2 May 2014

MH370 will be found, says search head

9:27 pm on 2 May 2014

The man in charge of the search for the missing Malaysian airliner says he's confident it will be found, but it could take up to a year.

The hunt for the plane has moved from an aerial to an underwater search in an area of the southern Indian Ocean.

Retired Air Chief Marshall Angus Houston says Australia, along with Malaysia, is committed to finding the plane.

The seafloor search is all that's left: the Bluefin-21 has until the end of May.

The seafloor search is all that's left: the Bluefin-21 has until the end of May. Photo: AFP

Australia will host a meeting with Malaysia and China next week to determine the way forward in the frustrating search for flight MH370.

The Canberra meeting, announced by search coordinator retired Air Chief Marshal Angus Houston, follows the decision this week to scale back the search operation in the Indian Ocean that has so far turned up no sign of the Malaysia Airlines plane.

"That's a very important meeting because it will formalise the way ahead to ensure that this search continues with urgency and doesn't stop at any stage," said Air Chief Marshal Houston, who is on a brief visit to Malaysia.

Malaysian transport minister Hishammuddin Hussein, who spoke to reporters alongside Australia's former defence chief, said he would attend the meeting.

Officials have said recently that more sophisticated assets may need to be brought in for the so-far fruitless search of the Indian Ocean seabed for wreckage.

An intensive aerial search for surface wreckage from flight MH370 officially ended on Wednesday, with ships also moving out of the remote search zone.

Australian authorities have said the focus would move "over the coming weeks" to an intensified undersea search.

Flight MH370 disappeared on March 8 with 239 people aboard and is believed to have inexplicably diverted to the Indian Ocean and crashed, but no evidence has been found.
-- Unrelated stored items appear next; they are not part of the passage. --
{"compound": "ordered Cd0.5Zn2.5Sb2", "space_group": "#111", "method": "PBEsol", "a [Å]": 6.450, "lattice constant c [Å]": 6.084, "crystal density [g/cm3]": 6.077, "mean nearest-neighbour distance [Å]": 2.706}
{"compound": "VWSe4", "space_group": "#65", "system": "on the lattice of NbWSe4", "method": "LDA", "net magnetic moment μ [Bohr magnetons per atom]": 0.09}
{"compound": "Cd3STe2", "space_group": "#119", "system": "-1% biaxial strain in the (100) plane", "method": "PBE", "elastic strain energy [meV/atom]": 1.505, "avg. in-plane stress (+ = tension) [GPa]": -0.674}
{"compound": "CuPt-ordered InP0.5As0.5", "system": "+3% biaxial strain in the (0001) plane, other dimensions held", "method": "PBEsol", "remark": "doubtful: the gap is so narrow that the bands may be crossed or inverted", "computed smallest valence-to-conduction band gap at the same k-point [eV]": 0.052}
{"compound": "SiO2", "space_group": "#180", "method": "PBE", "remark": "doubtful", "harmonic average of the effective mass of holes over crystal directions [m0]": 3.038}
{"compound": "D019 Ti3Ga", "system": "+1.5% uniaxial strain along [11-20]", "method": "AM05", "elastic strain energy [meV/atom]": 1.098, "applied uniaxial stress (σ > 0 for tension) [GPa]": 1.821}
{"compound": "Li3TlTe3", "space_group": "Pm-3m", "system": "+1% biaxial strain in the (111) plane", "method": "PW91", "D(E) averaged from about 0.2 eV below to about 0.2 eV above EF [states/eV per atom]": 0.442}
{"compound": "AuGaCl4", "space_group": "C2/m", "method": "PBE+D3(BJ)", "mean atomic volume [Å3/atom]": 23.4}
{"compound": "ScInSe2Te", "space_group": "#160", "method": "PBE+D3(BJ)", "remark": "doubtful: the gap is so narrow that the bands may be inverted", "effective mass of electrons [m0]": 0.42}
{"compound": "GeAl2HfO6", "space_group": "P4/mmm", "method": "HSE06@PBE", "computed smallest valence-to-conduction band gap at the same k-point [eV]": 3.791}
{"compound": "ordered Sn0.5Ge0.5S0.5Se0.5", "space_group": "#6", "system": "+1.5% shear strain between [010] and [100]", "method": "GLLB-SC", "computed smallest valence-to-conduction band gap at the same k-point [eV]": 1.475}
{"compound": "Ti2SiO6", "space_group": "#5", "system": "-1% uniaxial strain along [001]", "method": "r2SCAN", "remark": "doubtful", "effective mass of electrons [m0]": 1.77}
{"compound": "SeS2", "space_group": "#5", "system": "at 2 GPa", "method": "PBE+D3(BJ)", "longest Se–X distance (X = first-shell neighbor) [Å]": 2.436, "relative volume change [%]": -10.23}
{"compound": "ordered W0.25Mo0.75S2", "space_group": "#187", "method": "PBE+D3(BJ)", "harmonic average of the effective mass of holes over crystal directions [m0]": 0.718, "Hill shear modulus [GPa]": 46.05, "Hill Young's modulus EH [GPa]": 110.9, "stiffness matrix element C11 [GPa]": 236.5, "stiffness matrix element C12 [GPa]": 54.58}
{"compound": "Nb4CoP", "space_group": "P4/mcc", "method": "PBE", "ΔEf [eV/atom]": -0.46}
{"compound": "InAlPAs", "space_group": "Pmm2", "system": "-4.5% biaxial strain in the (001) plane", "method": "PBEsol", "mean atomic volume [Å3/atom]": 23.0}
{"compound": "cubic CsSnBr3", "system": "+2.4% biaxial strain in the (111) plane", "method": "PET-MAD-S 1.6 (machine-learned potential)", "elastic strain energy [meV/atom]": 3.564, "avg. in-plane stress (+ = tension) [GPa]": 0.609}
{"compound": "AlB3N4", "space_group": "#38", "method": "LDA", "computed smallest valence-to-conduction band gap at the same k-point [eV]": 2.595}
{"compound": "GeSe", "system": "isolated sheet", "method": "PBEsol", "ionization potential (IP) [eV]": 4.31}
{"compound": "Nb2ZrMoO8", "space_group": "Pmm2", "system": "-3% uniaxial strain along [010]", "method": "PBEsol", "mean atomic volume [Å3/atom]": 10.1}
{"compound": "AuInO2", "space_group": "#166", "system": "-1% uniaxial strain along [11-20]", "method": "r2SCAN", "mean transverse strain ε_trans [%]": 0.266}
{"compound": "In2AgSn", "space_group": "P-3m1", "system": "on the lattice of In2CuSn", "method": "PBE", "D(E) averaged from about 0.2 eV below to about 0.2 eV above EF [states/eV per atom]": 0.404}
{"compound": "Cs3AgO", "space_group": "#194", "method": "PBEsol", "remark": "doubtful", "harmonic average of the effective mass of holes over crystal directions [m0]": 1.108}
{"compound": "CdMnAsCl", "space_group": "R3m", "system": "+2% biaxial strain in the (10-10) plane, other dimensions held", "method": "PBE", "remark": "not the ground state", "net magnetic moment μ [Bohr magnetons per atom]": 1.16}
{"compound": "ThAl4C4", "space_group": "#87", "method": "PET-OMat-S (machine-learned potential)", "mean atomic volume [Å3/atom]": 12.7}
{"compound": "K4LiInF8", "space_group": "#12", "method": "PET-MAD-S 1.6 (machine-learned potential)", "bulk elastic modulus [GPa]": 34}
{"compound": "TiNi5", "space_group": "#216", "method": "PBEsol", "D(E) averaged from about 0.2 eV below to about 0.2 eV above EF [states/eV per atom]": 1.088}
{"compound": "TiTaSiGe", "space_group": "Pmmm", "method": "WC", "computed E_gap [eV]": 0.00}
{"compound": "Al2NP", "space_group": "#166", "system": "+1.5% uniaxial strain along [1-100]", "method": "PET-OMat-S (machine-learned potential)", "elastic strain energy [meV/atom]": 0.681, "applied uniaxial stress (σ > 0 for tension) [GPa]": 0.641}
{"compound": "Hf2S", "space_group": "P63/mmc", "method": "PBE", "a [Å]": 3.387, "lattice constant c [Å]": 11.81, "crystal density [g/cm3]": 11.01, "mean nearest-neighbour distance [Å]": 2.634, "shortest Hf nearest-neighbour distance [Å]": 2.634, "longest Hf–X distance (X = first-shell neighbor) [Å]": 2.634, "expt.": "a = 3.37, c = 11.79 Å (X-ray diffraction), density 11 g/cm³ (x-ray)"}
{"compound": "Sr3Nb2ZrO9", "space_group": "#164", "method": "SevenNet-l3i5 (machine-learned potential)", "bulk elastic modulus [GPa]": 165}
{"compound": "Ca2ZrSnO6", "space_group": "#87", "method": "PBEsol", "remark": "doubtful", "harmonic average of the effective mass of holes over crystal directions [m0]": 1.441}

Officials have said the focus will shift to an expanded underwater search with a sophisticated US Navy sonar device across a huge swathe of seabed.

While saying the challenge was immense, Air Chief Marshal Houston said he was confident MH370 would be found.

"The search will take probably something in the order of eight months ... eight to 12 months if we have bad weather or other issues," he said.

"We are totally committed, as three nations I believe, to finding MH370 and I am confident that with an effective search we will find the aircraft."

China is involved because two-thirds of the passengers were Chinese.

Another month for Bluefin

The submersible Bluefin-21 has been scouring the seabed in an area where undersea transmissions were detected, believed to have come from the plane's black box flight recorders before their batteries died.

Air Chief Marshal Houston said the Bluefin-21 would continue scanning until the end of May.

The zone was determined based on an analysis of imprecise data from satellites that detected the plane as if flew.

Mr Hishammuddin and Air Chief Marshal Houston both said they still believed the search was in the right area.

Authorities earlier this week dismissed claims by an Australia-based marine exploration company that it had detected elements in the Bay of Bengal, far to the north, consistent with aircraft materials and which could be from MH370.

Air Chief Marshal Houston said three ships from Bangladesh were looking in that area but had so far found nothing.

Meanwhile a preliminary report into the disappearance of MH370, released on Friday, shows it took authorities four hours to activate a search and rescue operation after they lost contact with the plane.